Dar es Salaam, Tanzania –With  no doubt, knowledge has been a paramount currency in translating development aspects over space and time, and yet it has been found to be quite effective against climate risks adaptation within the African climate change landscape.

The latter has been expounded during the African Climate Risk Conference which took place in Addis Ababa, Ethiopia between  October 7th and 9th, 2019, attracting a diverse range of experts on climate, philosophy, and finance who shared their insights on crucial aspects to explore for a comprehensive co-production of knowledge between science, business, policy, practice and local communities.

Throughout the conference various vital issues were raised, exposing rather actionable ideas necessary for handling climate risk sustainably, but more importantly involving viable stakeholders, who have been taking keen interest in studying African climates and uncertainties, impacting development plans.

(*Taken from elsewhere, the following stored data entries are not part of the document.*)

First-principles data

| Formula | Symmetry | Functional | Remark | Result |
|---|---|---|---|---|
| half-Heusler TiPtGe | F-43m | HSE06 | - | κph(300 K) along a from HSE06 Boltzmann transport calculations 30.16 W/(m K); lattice contribution to the thermal conductivity along b at 300 K (Boltzmann transport, HSE06 hybrid functional) 30.16 W/(m K); κL,c (300 K, BTE, HSE06) 30.16 W/(m K); HSE06 BTE mean free path Λ50 at 50% thermal conductivity accumulation at 300 K 145.7 nm; Tr(κL)/3 of the isotope-pure crystal at 300 K from the phonon Boltzmann equation with HSE06 31.32 W/(m K); fractional four-phonon scattering rate Γ4/Γ_tot of heat-carrying phonons at 300 K from the HSE06 Boltzmann transport equation (BTE) 2.6 % |
| Li5NbO5 | C2/m, #12 | HSE06 | - | κph(300 K) along a from HSE06 Boltzmann transport calculations 2.30 W/(m K); lattice contribution to the thermal conductivity along b at 300 K (Boltzmann transport, HSE06 hybrid functional) 5.41 W/(m K); κL,c (300 K, BTE, HSE06) 2.50 W/(m K); HSE06 BTE mean free path Λ50 at 50% thermal conductivity accumulation at 300 K 5.7 nm; Tr(κL)/3 of the isotope-pure crystal at 300 K from the phonon Boltzmann equation with HSE06 3.43 W/(m K); fractional four-phonon scattering rate Γ4/Γ_tot of heat-carrying phonons at 300 K from the HSE06 Boltzmann transport equation (BTE) 19.7 % |
| CdP4 | P21/c | HSE06 | - | κph(300 K) along a from HSE06 Boltzmann transport calculations 0.62 W/(m K); lattice contribution to the thermal conductivity along b at 300 K (Boltzmann transport, HSE06 hybrid functional) 1.44 W/(m K); κL,c (300 K, BTE, HSE06) 1.16 W/(m K); HSE06 BTE mean free path Λ50 at 50% thermal conductivity accumulation at 300 K 2.6 nm; Tr(κL)/3 of the isotope-pure crystal at 300 K from the phonon Boltzmann equation with HSE06 1.08 W/(m K); fractional four-phonon scattering rate Γ4/Γ_tot of heat-carrying phonons at 300 K from the HSE06 Boltzmann transport equation (BTE) 24.5 % |
| CoTi2O2(PO4)2 | P21/c | HSE06 | without scattering by spins | κph(300 K) along a from HSE06 Boltzmann transport calculations 5.14 W/(m K); lattice contribution to the thermal conductivity along b at 300 K (Boltzmann transport, HSE06 hybrid functional) 4.28 W/(m K); κL,c (300 K, BTE, HSE06) 4.08 W/(m K); Tr(κL)/3 of the isotope-pure crystal at 300 K from the phonon Boltzmann equation with HSE06 4.62 W/(m K); κph at 300 K along the most thermally conductive direction, from the BTE at the HSE06 level 5.47 W/(m K) |
| CuZn2AlS4 | I-42m, #121 | HSE06 | - | κph(300 K) along a from HSE06 Boltzmann transport calculations 10.86 W/(m K); lattice contribution to the thermal conductivity along b at 300 K (Boltzmann transport, HSE06 hybrid functional) 10.86 W/(m K); κL,c (300 K, BTE, HSE06) 11.52 W/(m K); HSE06 BTE mean free path Λ50 at 50% thermal conductivity accumulation at 300 K 239.6 nm; Tr(κL)/3 of the isotope-pure crystal at 300 K from the phonon Boltzmann equation with HSE06 11.21 W/(m K); HSE06 four-phonon scattering fraction for heat-carrying modes at 300 K 13.1 % |
| CdGaSbS | R3m, #160 | HSE06 | - | κph(300 K) along a from HSE06 Boltzmann transport calculations 11.99 W/(m K); lattice contribution to the thermal conductivity along b at 300 K (Boltzmann transport, HSE06 hybrid functional) 11.99 W/(m K); κL,c (300 K, BTE, HSE06) 10.83 W/(m K); HSE06 BTE mean free path Λ50 at 50% thermal conductivity accumulation at 300 K 157.9 nm; Tr(κL)/3 of the isotope-pure crystal at 300 K from the phonon Boltzmann equation with HSE06 11.83 W/(m K); fractional four-phonon scattering rate Γ4/Γ_tot of heat-carrying phonons at 300 K from the HSE06 Boltzmann transport equation (BTE) 14.7 % |
| Rb2Zn3O4 | C2/c, #15 | HSE06 | - | κph(300 K) along a from HSE06 Boltzmann transport calculations 2.02 W/(m K); lattice contribution to the thermal conductivity along b at 300 K (Boltzmann transport, HSE06 hybrid functional) 2.06 W/(m K); κL,c (300 K, BTE, HSE06) 2.98 W/(m K); HSE06 BTE mean free path Λ50 at 50% thermal conductivity accumulation at 300 K 27.4 nm; Tr(κL)/3 of the isotope-pure crystal at 300 K from the phonon Boltzmann equation with HSE06 2.39 W/(m K); fractional four-phonon scattering rate Γ4/Γ_tot of heat-carrying phonons at 300 K from the HSE06 Boltzmann transport equation (BTE) 7.3 % |
| Ga4SnO7 | Pmn21 | HSE06 | - | κph(300 K) along a from HSE06 Boltzmann transport calculations 3.79 W/(m K); lattice contribution to the thermal conductivity along b at 300 K (Boltzmann transport, HSE06 hybrid functional) 4.33 W/(m K); κL,c (300 K, BTE, HSE06) 4.43 W/(m K); HSE06 BTE mean free path Λ50 at 50% thermal conductivity accumulation at 300 K 58.3 nm; Tr(κL)/3 of the isotope-pure crystal at 300 K from the phonon Boltzmann equation with HSE06 4.22 W/(m K); fractional four-phonon scattering rate Γ4/Γ_tot of heat-carrying phonons at 300 K from the HSE06 Boltzmann transport equation (BTE) 18.9 % |
| orthorhombic AgInS2 | - | HSE06 | - | κph(300 K) along a from HSE06 Boltzmann transport calculations 1.36 W/(m K); lattice contribution to the thermal conductivity along b at 300 K (Boltzmann transport, HSE06 hybrid functional) 1.50 W/(m K); κL,c (300 K, BTE, HSE06) 1.64 W/(m K); HSE06 BTE mean free path Λ50 at 50% thermal conductivity accumulation at 300 K 71.4 nm; Tr(κL)/3 of the isotope-pure crystal at 300 K from the phonon Boltzmann equation with HSE06 1.51 W/(m K); fractional four-phonon scattering rate Γ4/Γ_tot of heat-carrying phonons at 300 K from the HSE06 Boltzmann transport equation (BTE) 27.7 % |
| In2AlSb3 | I-4m2, #119 | HSE06 | - | κph(300 K) along a from HSE06 Boltzmann transport calculations 15.50 W/(m K); lattice contribution to the thermal conductivity along b at 300 K (Boltzmann transport, HSE06 hybrid functional) 15.50 W/(m K); κL,c (300 K, BTE, HSE06) 9.57 W/(m K); HSE06 BTE mean free path Λ50 at 50% thermal conductivity accumulation at 300 K 320.8 nm; Tr(κL)/3 of the isotope-pure crystal at 300 K from the phonon Boltzmann equation with HSE06 13.61 W/(m K); fractional four-phonon scattering rate Γ4/Γ_tot of heat-carrying phonons at 300 K from the HSE06 Boltzmann transport equation (BTE) 16.1 % |
| HfVO4 | C2/m | HSE06 | without scattering by spins | κph(300 K) along a from HSE06 Boltzmann transport calculations 7.09 W/(m K); lattice contribution to the thermal conductivity along b at 300 K (Boltzmann transport, HSE06 hybrid functional) 9.70 W/(m K); κL,c (300 K, BTE, HSE06) 5.41 W/(m K); Tr(κL)/3 of the isotope-pure crystal at 300 K from the phonon Boltzmann equation with HSE06 7.32 W/(m K); κph at 300 K along the most thermally conductive direction, from the BTE at the HSE06 level 9.70 W/(m K) |
| Cd4BeS5 | I-4, #82 | HSE06 | - | κph(300 K) along a from HSE06 Boltzmann transport calculations 7.04 W/(m K); lattice contribution to the thermal conductivity along b at 300 K (Boltzmann transport, HSE06 hybrid functional) 7.04 W/(m K); κL,c (300 K, BTE, HSE06) 5.95 W/(m K); HSE06 BTE mean free path Λ50 at 50% thermal conductivity accumulation at 300 K 208.3 nm; Tr(κL)/3 of the isotope-pure crystal at 300 K from the phonon Boltzmann equation with HSE06 6.84 W/(m K); fractional four-phonon scattering rate Γ4/Γ_tot of heat-carrying phonons at 300 K from the HSE06 Boltzmann transport equation (BTE) 12.5 % |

Compound	Symmetry	System	Theory	Result	measured
Li-Au-Ga-Pb compound Li4Au2GaPb	R3m, No. 160	-	GGA-PBE	lattice constant a 4.551 Å; lattice constant c 22.84 Å	-
BAl3P2As2	P3m1, No. 156	-	r²SCAN	lattice constant a 3.776 Å; lattice constant c 12.60 Å	-
orthorhombic HgO	-	substitutional Br on the O site, site fraction 1/16	r2SCAN+D3(BJ)	lattice constant a 6.796 Å; lattice constant b 5.674 Å; lattice constant c 3.620 Å; mean distance from the doped site to its 2 nearest neighbours 2.694 Å; change in volume per atom 7.155 %	-
K4IrO4	I4/m	-	GGA-PBEsol	lattice constant a 7.808 Å; lattice constant c 5.333 Å; density 4.214 g/cm³; mean distance to the nearest neighbour 2.207 Å; shortest distance between two atoms 1.917 Å	-
body-centered cubic W	-	-	GGA-PBEsol	lattice constant a 3.157 Å; density 19.40 g/cm³; mean distance to the nearest neighbour 2.734 Å; shortest distance between two atoms 2.734 Å	a = 3.165 Å (powder, X-ray diffraction standard value), density 19.3 g/cm³ (bulk)
Si3C	P-4m2	-	r²SCAN	lattice constant a 3.427 Å; lattice constant c 4.999 Å	-
La2O2Se	P-3m1	As substituting for Se, 1 in 6	GGA-PBE	lattice constant a 4.089 Å; lattice constant c 7.244 Å; mean distance from the doped site to its 6 nearest neighbours 3.172 Å; change in volume per atom 0.429 %	-
TaHfSe2Te2	Pm, No. 6	-	PBE+D3(BJ)	lattice constant a 6.336 Å; lattice constant b 3.650 Å; lattice constant c 6.374 Å; density 8.702 g/cm³; mean distance to the nearest neighbour 2.681 Å; β of the conventional cell 90.02 °	-
ZrTe	P-6m2	Ti substituting for Zr, 5.56% Ti	GGA-PBE	lattice constant a 3.789 Å; lattice constant c 3.880 Å; mean distance from the doped site to its 6 nearest neighbours 2.876 Å; change in volume per atom -0.592 %	-
Ga3AsSb2	P3m1, No. 156	substitutional Te on the As site, site fraction 1/4	GGA-PBE	lattice constant a 4.347 Å; lattice constant c 10.59 Å; mean distance from the doped site to its 4 nearest neighbours 2.803 Å; change in volume per atom 3.354 %	-
CsCl-type CsBr	Pm-3m, No. 221	-	GGA-PBEsol	lattice constant a 4.247 Å; density 4.614 g/cm³; mean distance to the nearest neighbour 3.678 Å; mean distance from Br to its 8 nearest neighbours 3.678 Å	a = 4.29 Å (CsCl type (B2), 298 K), density 4.44 g/cm³ (Tl-activated scintillator)
Zr6CN3	R3, No. 146	-	GGA-PBE	lattice constant a 5.671 Å; lattice constant c 15.80 Å	-
Sb2S3	Pnma, No. 62	substitutional Bi on the Sb site (3-fold site), site fraction 1/16	PBE+D3(BJ)	lattice constant a 11.14 Å; lattice constant b 3.850 Å; lattice constant c 10.93 Å; mean distance from the doped site to its 3 nearest neighbours 2.701 Å; change in volume per atom 0.290 %	-
cubic diamond (C)	-	P at a substitutional site, site fraction 1/54	GGA-PBE	lattice constant a 3.604 Å; mean distance from the doped site to its 4 nearest neighbours 1.709 Å; change in volume per atom 2.873 %	-
ScGe (scandium germanide)	Cmcm, No. 63	-	GGA-PBE	lattice constant a 4.021 Å; lattice constant b 10.13 Å; lattice constant c 3.787 Å; density 5.064 g/cm³; mean distance to the nearest neighbour 2.702 Å; shortest distance between two atoms 2.636 Å	a = 4.007, b = 10.06, c = 3.762 Å (powder, diffraction, on the paper's own axes)
BiSbSe2	P3m1, No. 156	-	PBE+D3(BJ)	lattice constant a 4.160 Å; lattice constant c 22.41 Å	-
Ga4Se3S	P3m1, No. 156	-	r2SCAN+D3(BJ)	lattice constant a 3.710 Å; lattice constant c 15.93 Å	-
MoWO6 (molybdenum tungsten oxide)	P4mm, No. 99	substitutional Ta on the W site, site fraction 1/4	GGA-PBEsol	lattice constant a 5.330 Å; lattice constant c 3.961 Å; mean distance from the doped site to its 5 nearest neighbours 1.937 Å; change in volume per atom 0.900 %	-
MgCeLuGe2 (magnesium cerium lutetium germanide)	Cmmm, No. 65	substitutional Si on the Ge site (next to 4 Ce, 1 Ge, 2 Lu and 2 Mg), with 12.5% silicon	GGA-PBEsol	lattice constant a 10.02 Å; lattice constant b 10.27 Å; lattice constant c 4.209 Å; mean distance from the doped site to its 9 nearest neighbours 2.906 Å; change in volume per atom -0.452 %	-
pyrite-type NiS2	Pa-3, No. 205	substitutional Sn on the Ni site, site fraction 1/8	GGA-PBEsol	lattice constant a 5.633 Å; mean distance from the doped site to its 6 nearest neighbours 2.606 Å; change in volume per atom 6.289 %	-
face-centered cubic Ag	-	-	LDA	lattice constant a 4.003 Å; density 11.17 g/cm³; mean distance to the nearest neighbour 2.830 Å; shortest distance between two atoms 2.830 Å	a = 4.09 Å (fcc), density 10.5 g/cm³ (pure)
2H-MoTe2	P63/mmc	-	rev-vdW-DF2	lattice constant a 3.544 Å; lattice constant c 14.15 Å; density 7.579 g/cm³; mean distance to the nearest neighbour 2.733 Å; mean spacing of the layers 7.075 Å	a = 3.519, c = 13.964 Å (2H, slightly Te-deficient, MoTe2-x with x 0.01 to 0.1), density 7.7 g/cm³
Cs-K compound CsK4	C2/m, No. 12	-	LDA	lattice constant a 21.37 Å; lattice constant b 7.271 Å; lattice constant c 4.540 Å; density 1.373 g/cm³; mean distance to the nearest neighbour 4.359 Å; β of the conventional cell 97.32 °	-
Pd-Cu-In compound Pd3Cu3In2	Pmm2, No. 25	substitutional Au on the Cu site (site 3 of 3), with 8.33% gold	r²SCAN	lattice constant a 3.806 Å; lattice constant b 4.020 Å; lattice constant c 7.947 Å; mean distance from the doped site to its 12 nearest neighbours 2.759 Å; change in volume per atom 1.322 %	-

Dr Robert Manteaw- Research Fellow -University of Ghana, with significant experience in climate change resilience, came forth with a rather robust angle on exploring co-production of knowledge, that integrates an ignored aspect across African communities and that is data.

Dr Manteaw’s idea reflects on climate-informed decision making in data-poor environments: enhancing climate risk management through knowledge co-production Networks in Local Communities in Africa.

According to Dr Manteaw data-poor environment or data poverty, is rather the absence of long-term planning organization of information to make it usable and fashionable for decision making.

“A lot of adaptation efforts in Africa, in particular, are constrained, by the fact that we lack data on climate information services,” Dr Manteaw comments.

According to Dr. Manteaw, due to lack of respective data across Africa, smallholder farmers are left with no choice and tend to rely on their own experiences and knowledge in their practices.

Additionally, when it comes to various efforts within climate change adaptation grounds (which is a climate risk monument), these efforts have proven to be incoherent, due to lack of reliable, accessible and salient information.

“This reflects the broader challenge we face a lot in our countries, the lack of a culture of systematic monitoring, collection and documentation of evidence-based data to support climate risk management or decision making,” he adds.

Data aversion and mismanagement is a concerned sub-culture in most of Africa, which implies lack of relevant information and learning cultures in managing climate risks. Systematic monitoring of data is a crucial aspect for entire Africa to hold-dear, whereby the inadequate capacities of nations across Africa to collect climate-based data for informed decisions.

Despite the latter, Dr. Manteaw—calls for the creation of a co-production of knowledge within communities, involving vital stakeholders such as extension officers and researchers to generate and validate new climate knowledge, but also establishment of farmers support groups to share farm-based operations and validate their ideas, on a more informed evidence-based data.

On the other hand, Ms. Emmah Mwangi – a climate researcher- International Centre for Humanitarian Affairs, highlighted crucial points within anticipatory drought risk management, expounding various challenges and prospects emerging in Kenya.